##### Selected passage

• Search this blog

AddThis Share This Article Get Updates by Email email2 Tell a friend




She proved herself as a credible actress in a variety of roles, she has starred in several films including Mighty Aphrodite, The Replacement Killers and Summer of Sam.

What keeps Mira reading and dreaming? Books of philosophy and hope give this actress the kick she's looking for!


I love books. I get on these kicks and gobble up whatever I can on a subject. I've been reading geisha books recently: Arthur Golden's novel, Memoirs of a Geisha; then Geisha, A Life, by Mineko Iwasaki—who was a geisha (coauthored by Rande Brown). Finally Geisha, an anthropological study by Liza Crihfield Dalby, a Caucasian American who had studied, as part of her dissertation, to be a geisha in Kyoto in the seventies.

  1. Memoirs Of A Geisha by Arthur Golden

    Book Cover: Memoirs Of A Geisha by Arthur Golden
    (literature and fiction)





I think I get on these jags because I miss being a student. My friends and I give one another books that we've loved, and we talk about them. I've noticed that, even if we're excited with a book, each of us has had a very private, almost untranslatable experience with it. I love getting lost in a story and dreaming about its images days after finishing it. Reading and dreaming are essential to my life.

##########

*Exercise requirements*
Use the article on Mira's reading to answer these questions.
(a) Which three films does it name?
(b) Who coauthored "Geisha, A Life" with Mineko Iwasaki?
(c) What two things are called essential to the reader's life in the last sentence?

##### Source material

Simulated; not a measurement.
{"formula": "CaPd4Ga2", "space_group": "P4_2/mnm", "property": "electric field gradients and quadrupole couplings", "method": {"name": "r²SCAN", "program": "our DFT code", "known_error": "In our tests on 74 crystals, 83 quadrupole couplings of various elements lay typically 10% from the measured ones, and within 25% four times in five, though small ones can be far off."}, "notes": ["The gradients are for atoms at rest. Vzz is the tensor's principal value of largest size. A coupling is the size of eQVzz/h, for the isotope's tabulated quadrupole moment Q (Stone, IAEA, INDC(NDS)-0833, 2021).", "The gradient at Pd is what is left of large parts that cancel. In our repeats of gradients over 0.3 × 10²¹ V/m² that passed our other checks, our DFT code's and VASP's sizes differed by over a quarter at 3 of 36 sites of Pd and 12 of 55 of Pt."], "caution": "Some of these results are doubtful; see the notes after them.", "structure": {"cell": {"a": 7.827, "c": 3.923}, "sites": [["Ca", "2a", 0, 0, 0], ["Pd", "8i", 0.1672, 0.579, 0], ["Ga", "4f", 0.2742, 0.2742, 0]], "relaxed_in": "r²SCAN", "starting_structure": "a calculated one from the Alexandria database"}, "values": {"sites": {"Ca": {"Vzz_1e21_V_per_m2": 1.19, "asymmetry": 0.35, "isotope": "43Ca", "quadrupole_coupling_size_MHz": 1.18, "highest_NQR_line_MHz": 0.249}, "Pd": {"Vzz_1e21_V_per_m2": -5.15, "asymmetry": 0.35, "isotope": "105Pd", "quadrupole_coupling_size_MHz": 82.3, "highest_NQR_line_MHz": 24.1}, "Ga": {"Vzz_1e21_V_per_m2": 6.51, "asymmetry": 0.09, "Vzz_axis": "at right angles to c", "isotope": "69Ga", "quadrupole_coupling_size_MHz": 26.9, "highest_NQR_line_MHz": 13.5}}}, "ground_state": {"method": "r²SCAN", "program": "our DFT code", "energy_above_hull_meV_per_atom": 40, "magnetic_order": "none"}, "notes_on_the_results": {"notes": ["Among the atoms of Ga, Vzz lies along 2 different directions.", "By Löwdin's projections, Ga's p orbital along the axis of Vzz holds 0.71 electrons, and the two across it 0.76 each on average. These counts move charge from anions to cations, so they compare only between sites with like neighbours, and to about 0.03 electron. In our tests an imbalance of under 0.2 electron followed the gradient poorly.", "At Ca and Pd, a coarser mesh of k-points may change the gradient by up to a quarter, or by 0.04 × 10²¹ V/m² where it is small."]}, "run_times": {"this_property": ["Our DFT code, r²SCAN single point with electric field gradients (14 atoms, 784 k-points): 13 s on 16 vCPUs (AMD EPYC).", "Our DFT code, r²SCAN single point with electric field gradients (14 atoms, 400 k-points): 37 s on 4 vCPUs (AMD EPYC).", "Our DFT code, r²SCAN single point (14 atoms, 400 k-points): 56 s on 4 vCPUs (AMD EPYC).", "Together these used 9.7 vCPU-minutes."]}}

##########

*Answer box*
(a) Mighty Aphrodite, The Replacement Killers and Summer of Sam.
(b) Rande Brown.
(c) Reading and dreaming.